A process for removing ammonia from fly ash during processing on an inclined fluidized bed. The process begins by introducing a mixture of particulates having ammonia adsorbed therein into an inclined fluidized bed. Concurrently, a fluidizing gas is pre-heated and is also introduced into the fluidized bed. The mixture is then processed along the fluidized bed with the pre-heated fluidizing gas to achieve bubbling fluidization of the particles. This causes segregation by which a dense fraction settles downward and a light fraction rises upward in the bed. Ammonia in the particles is desorbed by the pre-heated fluidizing gas. The fluidizing gas is then scrubbed after the processing step to remove the desorbed ammonia. The process may also include the use of acoustic enhancement whereby an acoustic field is imposed on the fluidized bed to improve fluidization and segregation of the particles and to increase the efficacy of ammonia removal.

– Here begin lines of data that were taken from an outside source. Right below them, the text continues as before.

crystal & symmetry & system & method & remark & result \\
\hline
PdPt$_{5}$Te$_{9}$S$_{3}$ & Cm & - & HSE06+D3(BJ) & - & theoretical band gap 0.00 eV \\
PtRh$_{7}$ & Immm & - & r²SCAN & - & lattice constant a 5.397 Å; lattice constant b 5.401 Å; lattice constant c 7.634 Å; density 13.66 g/cm³; mean distance to the nearest neighbour 2.699 Å; mean distance from Pt to its 12 nearest neighbours 2.699 Å \\
InIrY$_{2}$ & P4/mmm & (110) facet, d$_{slab}$ = 12.1 Å & vdW-DF3-opt1 & - & work function 3.65 eV \\
Sc3NiAl3Si2 & P-62m & - & PET-OMat-S (machine-learned potential) & - & formation energy -0.74 eV/atom \\
InTi$_{3}$S$_{6}$ & R$\bar{3}$ & - & r²SCAN & doubtful & density of states within about 0.4 eV of the Fermi level 0.394 states/eV per atom \\
Au$_{6}$CaGe$_{2}$ & P4/mmm & neutral Au vacancy (12-fold site), 36 atoms per supercell & HSE & - & density of states within about 0.4 eV of the Fermi level 0.254 states/eV per atom \\
PbMnSc & P4/nmm & - & MACE-MPA-0 (machine-learned potential) & - & volume 21.6 Å³/atom \\
AgP$_{3}$O$_{8}$ & C2/m & - & GGA-PBEsol & - & volume 12.3 Å³/atom \\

First-principles data

crystal & symmetry & case & functional & remark & result \\
\hline
B6 Sc1 Ti2 & P6/mmm & keeping the ScV$_{2}$B$_{6}$ lattice & SevenNet-l3i5 (machine-learned potential) & - & bulk modulus 277 GPa \\
Hf3 In3 Pd2 & P$\bar{6}$2m & - & PET-MAD-S 1.6 (machine-learned potential) & - & energy of formation -0.53 eV per atom \\
CS2 & R-3m & - & HSE06+D3 & - & theoretical band gap 4.16 eV \\
Cr1 Mn1 W1 & Imma & - & PET-OMat-S (machine-learned potential) & - & bulk modulus 243 GPa \\
As1 Ca4 Cl1 Se2 & I4/mmm & - & TPSS & - & volume 26.2 Å³ per atom \\
S4 Ta1 Y1 & P2/m & - & BEEF-vdW & - & theoretical band gap 0.46 eV \\
Ag2 Cu1 Sn3 & R$\bar{3}$c & - & MS2 & - & density of states within about 0.4 eV of the Fermi level 0.368 states/eV per atom \\
Cu1 Ni4 Pt3 & I4/mmm & - & PET-OMat-S (machine-learned potential) & without LO-TO splitting & top optical phonon 241 cm⁻¹ \\
K1 Sc1 Se1 Te1 & R3m & - & DFT-PBEsol & - & hole mass (harmonic mean over directions) 0.300 m_e \\
ordered Mg$_{0.25}$Hg$_{0.5}$Zn$_{0.25}$S & R3m & - & DFT-r2SCAN & - & volume 23.5 Å³ per atom \\
Fe1 In2 O6 Sn1 & R$\bar{3}$ & ferromagnetic & DFT-PBEsol & - & net moment 0.42 μB per atom \\
Ir1 Mo1 Sc1 Ta1 & F$\bar{4}$3m & keeping the TiTaMoIr lattice & PET-OMat-S (machine-learned potential) & - & longitudinal speed of sound in a polycrystal 5.249 km/s; transverse speed of sound in a polycrystal 2.695 km/s; elastic Debye temperature 357.4 K \\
Calculated properties

[DFT (r2SCAN)] YLaCa2S4 in P2/m, no. 10: C46 = 20.7 GPa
First-principles data

hexagonal perovskite Ba3CaRu2O9, point defect Ni_i×, supercell of 30 atoms / DFT-PBEsol (remark: not the ground state) / net spin magnetization integrated over the cell 6 μB / largest local magnetic moment (spin contribution) 0.959 μB
CdHg4As2I4 (space group P2_1), point defect Hg_Cd×, 44 atoms per supercell, pure elements as reference / hybrid DFT (HSE06) (remark: doubtful: it includes the strain energy of another functional's geometry) / formation energy 0.96 eV
ordered KNi2Te1.5Se0.5 (space group Amm2) / DFT-PBEsol / E_form -0.42 eV/atom
MgY2AlN (space group P4/mmm) / DFT (r2SCAN) / unit cell dimension a 4.799 Å / cell length c 4.292 Å
ZrPdSn (space group P6_3/mmc), point defect Pd_Sn×, supercell of 36 atoms / DFT (r2SCAN) / mean outward NN displacement Δr around the defect -0.026 Å / largest host-atom relaxation distance 0.297 Å
(11-20)-oriented CsClF6 surface (space group R-3), thickness t = 11.8 Å / r2SCAN+SOC / ionization potential 8.07 eV
Ba2Pd3In (space group R-3m) / r2SCAN+SOC / density of electronic states g(E) within roughly 0.4 eV on either side of the Fermi level 0.573 states/eV per atom
ordered In0.5Ga0.5S (space group P6_3mc), atomically thin sheet, N = 2 layers / vdW-DF-cx (remark: doubtful) / ionization potential 6.23 eV
(010)-oriented In2AlAs3 surface (space group Imm2), thickness t = 12.6 Å / DFT (r2SCAN) / E_vac − E_CBM 3.90 eV
ScTiCu4GaAl (space group P4/mmm), point defect Ge_Al, substituted fraction x = 1/4 / r2SCAN+SOC / density of electronic states g(E) within roughly 0.4 eV on either side of the Fermi level 0.296 states/eV per atom
(110)-oriented Nb5VW4 surface (space group P4/mmm), thickness t = 9.0 Å / hybrid DFT (HSE06) / E_vac − EF 4.72 eV
(110)-oriented RuCoCuAl surface (space group F-43m), thickness t = 8.2 Å / hybrid DFT (HSE06) / computed band gap Eg 0.00 eV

In addition, a heat exchanger or electric heating elements immersed in the fluidized bed can be used to heat the ash to the temperatures needed to desorb ammonia from the ash. Furthermore, the energy efficiency of the process can be improved by recovering heat from the hot ash discharged from the fluidized bed and/or from the exhaust stream of hot fluidizing gas, for reuse during preheating steps. The improved process removes ammonia in a simple and efficient manner by preheating the fluidizing gas of the inclined bed to temperatures of 300 to 500° F., and using this preheated gas to drive off any adsorbed ammonia.

Description

FIELD OF THE INVENTION

The present invention relates to the removal of adsorbed NH 3 during the process for separating different types of particulates, e.g., carbon from fly ash, using an improved inclined fluidized bed approach and acoustic enhancement.

BACKGROUND OF THE INVENTION

In a typical pulverized coal power plant, 80 percent of the ash is carried from the boiler as fly ash and is removed from the flue gas in an electrostatic precipitator, fabric filter or wet scrubber. As a result, U.S. electric utilities spend about $1 billion annually to dispose of most of the 75 million tons of ash removed from their pulverized coal burning plants. For this reason, there has been worldwide activity for many years on the development of ways of utilizing fly ash as an alternative to ash disposal. One of the high volume end uses which has found commercial acceptance is the substitution of fly ash for some of the cement used in concrete.

However, in addition to containing a variety of inert minerals, fly ash may also contain undesirable amounts of unburned carbon. High levels of unburned carbon in fly ash are common with bituminous coals burned in both corner-fired and wall-fired pulverized coal boilers. High levels of unburned coal are even more severe when low NOx burners are used for NOx control. Many utilities who wish to sell their fly ash for use in concrete must reduce these levels of fly ash carbon at high cost. Although over 56 million tons of cement were used to produce concrete in the U.S. in 1991, only approximately 7 million tons of fly ash went into U.S. concrete due to the cost of carbon removal.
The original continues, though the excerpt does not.